Monday, September 26, 2011

What I Want to Do

Yes, a departure from writing about my children.

Last week I went to work for a few hours to show off Charlie for a bit and to touch base with my substitute.   As I sat listening in horror (and quite honestly, a little amusement) at the insanity that my students have created in the last few weeks.
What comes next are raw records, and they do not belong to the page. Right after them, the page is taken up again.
Neural-network predictions:

Calculations on La2PtAu6Zn [C2/m] with ML-r2SCAN yield a cohesive energy with SOC of 4.22 eV/atom.
With ML-r2SCAN, we obtain for CaLa4MgCu6 [I-42m] a cohesive energy with SOC of 3.68 eV/atom.
With ML-r2SCAN, we obtain for Y6Lu2Hf3ScN12 [Pmn21] a cohesive energy with SOC of 6.71 eV/atom.
Calculations on intermetallic Pd3CoSn3 [C2/m] with ML-r2SCAN yield a cohesive energy with SOC of 4.03 eV/atom.
With ML-r2SCAN+rVV10, we obtain for Nb2TeS8 [Pm-3m] a cohesive energy with SOC of 4.20 eV/atom.
With ML-r2SCAN+rVV10, we obtain for Be3Te2S [Cc] a cohesive energy with SOC of 3.87 eV/atom.
Calculations on ScNi2As2 (scandium nickel arsenide) [P4/mbm] with ML-r2SCAN yield a cohesive energy with SOC of 4.43 eV/atom.
Calculations on ThSn2N (thorium tin nitride) [P4/nmm] with ML-r2SCAN yield a cohesive energy with SOC of 5.08 eV/atom.
Calculations on BaLa2Sb2 (barium lanthanum antimonide) [P4/mbm] with ML-r2SCAN+rVV10 yield a cohesive energy with SOC of 4.43 eV/atom.
With ML-r2SCAN+rVV10, we obtain for Yb(H2AsO2)3 [Cc] a cohesive energy with SOC of 3.83 eV/atom.
Calculations on intermetallic CaPtTbSn2 [P21/m] with ML-r2SCAN yield a cohesive energy with SOC of 4.41 eV/atom.
Calculations on Se2PGe [P21/m] with ML-r2SCAN yield a cohesive energy with SOC of 3.12 eV/atom.
With ML-r2SCAN, we obtain for intermetallic Zn4InGa [F-43m] a cohesive energy with SOC of 1.76 eV/atom.
With ML-r2SCAN, we obtain for NaMn3Ge2Te6 [R-3m] a cohesive energy with SOC of 2.93 eV/atom.
Calculations on CsHPo [Amm2] with ML-r2SCAN+rVV10 yield a cohesive energy with SOC of 2.15 eV/atom.
Calculations on Sn2SeBr2 [R-3m] with ML-r2SCAN+rVV10 yield a cohesive energy with SOC of 2.95 eV/atom.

I reconfirmed my belief that I belong teaching middle school.   I love the content of what I teach.  I love seeing students grow as writers and readers and some even discover that their passion is reading and/or writing.   What I love the most though, is seeing them change and grow.   7th grade, in my opinion, is one of the worst times in anyone's life.   Being 12 and 13 sucks.   You don't have the freedom you need to exercise the independence you want, but you also can't get away with being the cute little kid who doesn't know any better any more.   You are caught between wanting to engage in the games and hobbies of elementary school but know you will be ridiculed if you do.   You are curious about the things high school kids and adults do, but you can't or shouldn't do those either.   If you're like me, you're almost 6 feet tall and the boys are all 5.  It's just yucky.   But from my perspective, this is what makes these guys so endearing.   They are so awkward and cumbersome and struggling, but they are so open to learning and seeking out new connections.   My friend and former administrator Tina Boogren now has a job in which one of her roles is to observe teachers around the country.   I love this blog she wrote about a middle school classroom.   I get that this teacher may seem cheesy and the activity would not at all appeal to everyone, but when I look at my students and how much they desperately need confirmation that they have amazing attributes others notice, I think it would be incredibly powerful.  This teacher she writes about amazes me that she has set up such a safe culture in her classroom that kids are willing to speak this way about one another.   I want to be able to do this.   I have a new goal for my ELO class.